(1.) This rule was issued on the prayer of the defendant to show cause why a decree passed by the Munsif, Third Court, Narainganj, in Small Cause Court jurisdiction should not be set aside. The plaintiff opposite patty sued to recover Rs. 50 from the present petitioner on the basis of an agreement entered into on 26 of Agrahayan 1349 B.S. It is now conceded that on 26 Agrahayan 1349, the present petitioner borrowed Rs. 400 from the opposite party and executed a document in which he acknowledged having borrowed the money and agreed to repay the loan in eight annual instalments of Rs. 50 each. The opposite party asserted that Rs. 100 Had been paid in respect of the instalments for 1349 and 1350 B.S. and he claimed in the present suit the instalment for the year 1351 B.S. The present petitioner asserted that Rs. 200 had been paid and he denied that any sum was due. There was an endorsement on the back of the bond which originally showed that Rs. 200 had been paid. This had been altered into Rs. 100. The learned Munsif held that Rs. 100 had in fact been paid and that the instalment for the year 1351 was still due.

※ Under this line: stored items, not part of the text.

{"formula": "the aqueous cleavage of the Si-O bond of SiF3-OSi(OH)3 (a cluster model of SiO2) by NH2O⁻", "case": "3 further explicit waters, etchant at 1 mol/L, associative path", "xc": "PBE0-D3(BJ)/SMD//B3LYP-D4", "remark": "this method missed its lab check", "Gibbs energy barrier at 25 °C (largest rise from the reactants or any minimum reached first, even off the path) [kJ/mol]": 59.7, "log10 of the Eyring rate per bond in s⁻¹ (25 °C, 1 mol/L of etchant)": 2.3}
{"formula": "otherwise H-passivated GaN(0001) slab with the 2×2 N-adatom structure", "case": "reaction Cl* + H* → HCl(g) (recombinative desorption) at an adatom and the nearest rest atom (N-H and Ga-Cl), periodic surface cell, 1.05 nm²", "xc": "RPBE//r2SCAN+rVV10", "remark": "r2SCAN+rVV10 missed its lab check on barriers; no saddle was found", "activation barrier [eV]": 3.74}
{"formula": "gas-phase dissociative ionization e⁻ + InMe2(CH2tBu) → InMe2 + CH2tBu⁺ (rearranged) + 2 e⁻", "xc": "r2SCAN-D4//ωB97X-D3(BJ)", "remark": "not checked against measurements", "thermochemical threshold energy at 0 K [eV]": 8.78}
{"formula": "silicon-I", "case": "Mn(i) center", "xc": "r²SCAN", "distance from the Mn atom to its nearest neighbour, Si (charge +2) [Å]": 2.43, "distance from the Mn atom to its nearest neighbour, Si (charge +1) [Å]": 2.40, "distance from the Mn atom to its nearest neighbour, Si (charge 0) [Å]": 2.37}
{"formula": "w-aluminum nitride", "case": "Cl(N) center, q = +2, n_def = 1 × 10²⁰ cm⁻³, no scattering by free carriers", "xc": "r2SCAN + T-matrix and Boltzmann transport", "remark": "this method missed its lab check on dopants that give free carriers; the defect's scattering is probably a little low", "mean phonon-defect scattering rate from the force-constant change alone (2 THz) [ns⁻¹]": 0.18, "mean phonon-defect scattering rate from the force-constant change alone (3 THz) [ns⁻¹]": 1.2, "mean phonon-defect scattering rate from the force-constant change alone (4 THz) [ns⁻¹]": 5.6, "mean phonon-defect scattering rate from the force-constant change alone (6 THz) [ns⁻¹]": 94, "mean phonon-defect scattering rate from the force-constant change alone (8 THz) [ns⁻¹]": 130, "mean phonon-defect scattering rate from the force-constant change alone (12 THz) [ns⁻¹]": 120}
{"formula": "dissociative electron ionization of gaseous Fe(allyl) to the allyl cation, a neutral iron atom and 2 electrons", "xc": "B2GP-PLYP-D3(BJ)//ωB97X-D3(BJ)", "remark": "not checked against measurements; a ground state's spin is unsure", "thermochemical threshold energy at 0 K [eV]": 9.09}
{"formula": "surface reaction SiHOC(CH3)(CHC(CH3)(O))(ads) → SiOC(CH3)(CHC(CH3)(O))(ads) + H(ads) on IrSi(011) with Si termination (b < a < c setting)", "xc": "rev-vdW-DF2", "Si-H distance in the transition state (breaking bond) [Å]": 2.05, "magnitude of the transition state's imaginary frequency (rigid slab) [cm-1]": 271, "net Bader charge on the adsorbate in the transition state [e]": -0.56, "zero-point correction to the forward barrier [eV]": -0.08}
{"formula": "Hf-site Y in O-enriched Mo(110)/m-HfO2(010)/Mo(110) (+5.6 O/nm²)", "case": "in m-HfO2, 3.0 Å from the outermost atomic plane of the electrode at interface 1, coordinated by 7 O, 9.4×10¹³ cm⁻²", "xc": "HSE", "remark": "one site in one model; includes another atom's leaving its site; another form of the defect shifts it differently; only its sign was checked against measurements", "shift of the electron barrier (positive if the effective work function rises) [eV]": 0.04}
{"formula": "bimolecular gas-phase exchange PtCl2(CO)2 + AlH(CH3)2 → PtHCl(CO)2 + Al(CH3)2Cl", "xc": "r2SCAN-D4//ωB97X-D3(BJ)", "remark": "not checked against measurements", "reaction enthalpy at 298 K [kJ/mol]": -145.9}
{"formula": "alpha-quartz silica", "case": "P(Si)-P(Si) complex, charge +1, spin 1/2, about C1 symmetry, nucleus: O with 2 P at 1.50 to 1.93 Å, 1.93 Å from the atom with the most spin", "xc": "HSE", "remark": "this charge is never the stable one", "principal ¹⁷O hyperfine value (smallest in size) [MHz]": -182, "principal ¹⁷O hyperfine value (middle in size) [MHz]": -183, "principal ¹⁷O hyperfine value (largest in size) [MHz]": -256, "core-polarization part of the isotropic ¹⁷O hyperfine coupling [MHz]": 17.2}
{"formula": "gaseous ZnMe(NHMe2)", "case": "name: (dimethylamine)(methyl)zinc", "xc": "ωB97M-V//ωB97X-D3(BJ)", "remark": "not checked against measurements", "adiabatic ionization energy [eV]": 4.74}
{"formula": "RP-structured Ba3Zr2O7", "case": "(001) film at +2% biaxial strain, space group Cmcm, the ideal Ruddlesden-Popper cell's axes a ≤ b, single domain at 0 K and fixed strain", "xc": "GGA-PBEsol", "remark": "not checked against measurements", "mean static permittivity": 90.9, "static permittivity normal to the film": 22.8, "static permittivity along a": 125, "static permittivity along b": 125, "static permittivity along c": 22.8}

(2.) Mr. Pakrashi for the petitioner has urged three points. He has argued first that there was no cause of action inasmuch as the third instalment was not due on the date on which the suit was instituted. He has further argued that the Court below ought to have found that the amount j5aid, in respect of which an endorsement was made on the back of the bond, was Rs. 200. He has also argued that instalments ought to have been granted by the Court below and ought to be granted by this Court sitting as a Court of revision.
(3.) With regard to the first of these arguments, the document simply provides that an instalment of Rs. 50 should be repaid each year. It is clear from the plaint that the plaintiff interpreted this as meaning Rs. 50 in each Bengali year and that the first instalment was due to be paid before the end of the year 1349 B.S., the second before the end of the year 1350 B.S. and so on. Mr. Pakrashi contends that the phrase each year means within one year from the date of the execution of the document and within one year from each subsequent anniversary of the document. This defence was not taken in the Court below and the learned Munsif was not called upon to deal with this argument. In my opinion the document is capable of the interpretation which the plaintiff put upon it and it is not obvious that the interpretation which Mr. Pakrashi seeks to put upon it is the only possible interpretation. In this view inasmuch as the matter was not agitated in the Court below I do not consider I am entitled to go into the matter in revision and hold that the decision of the Court below was wrong.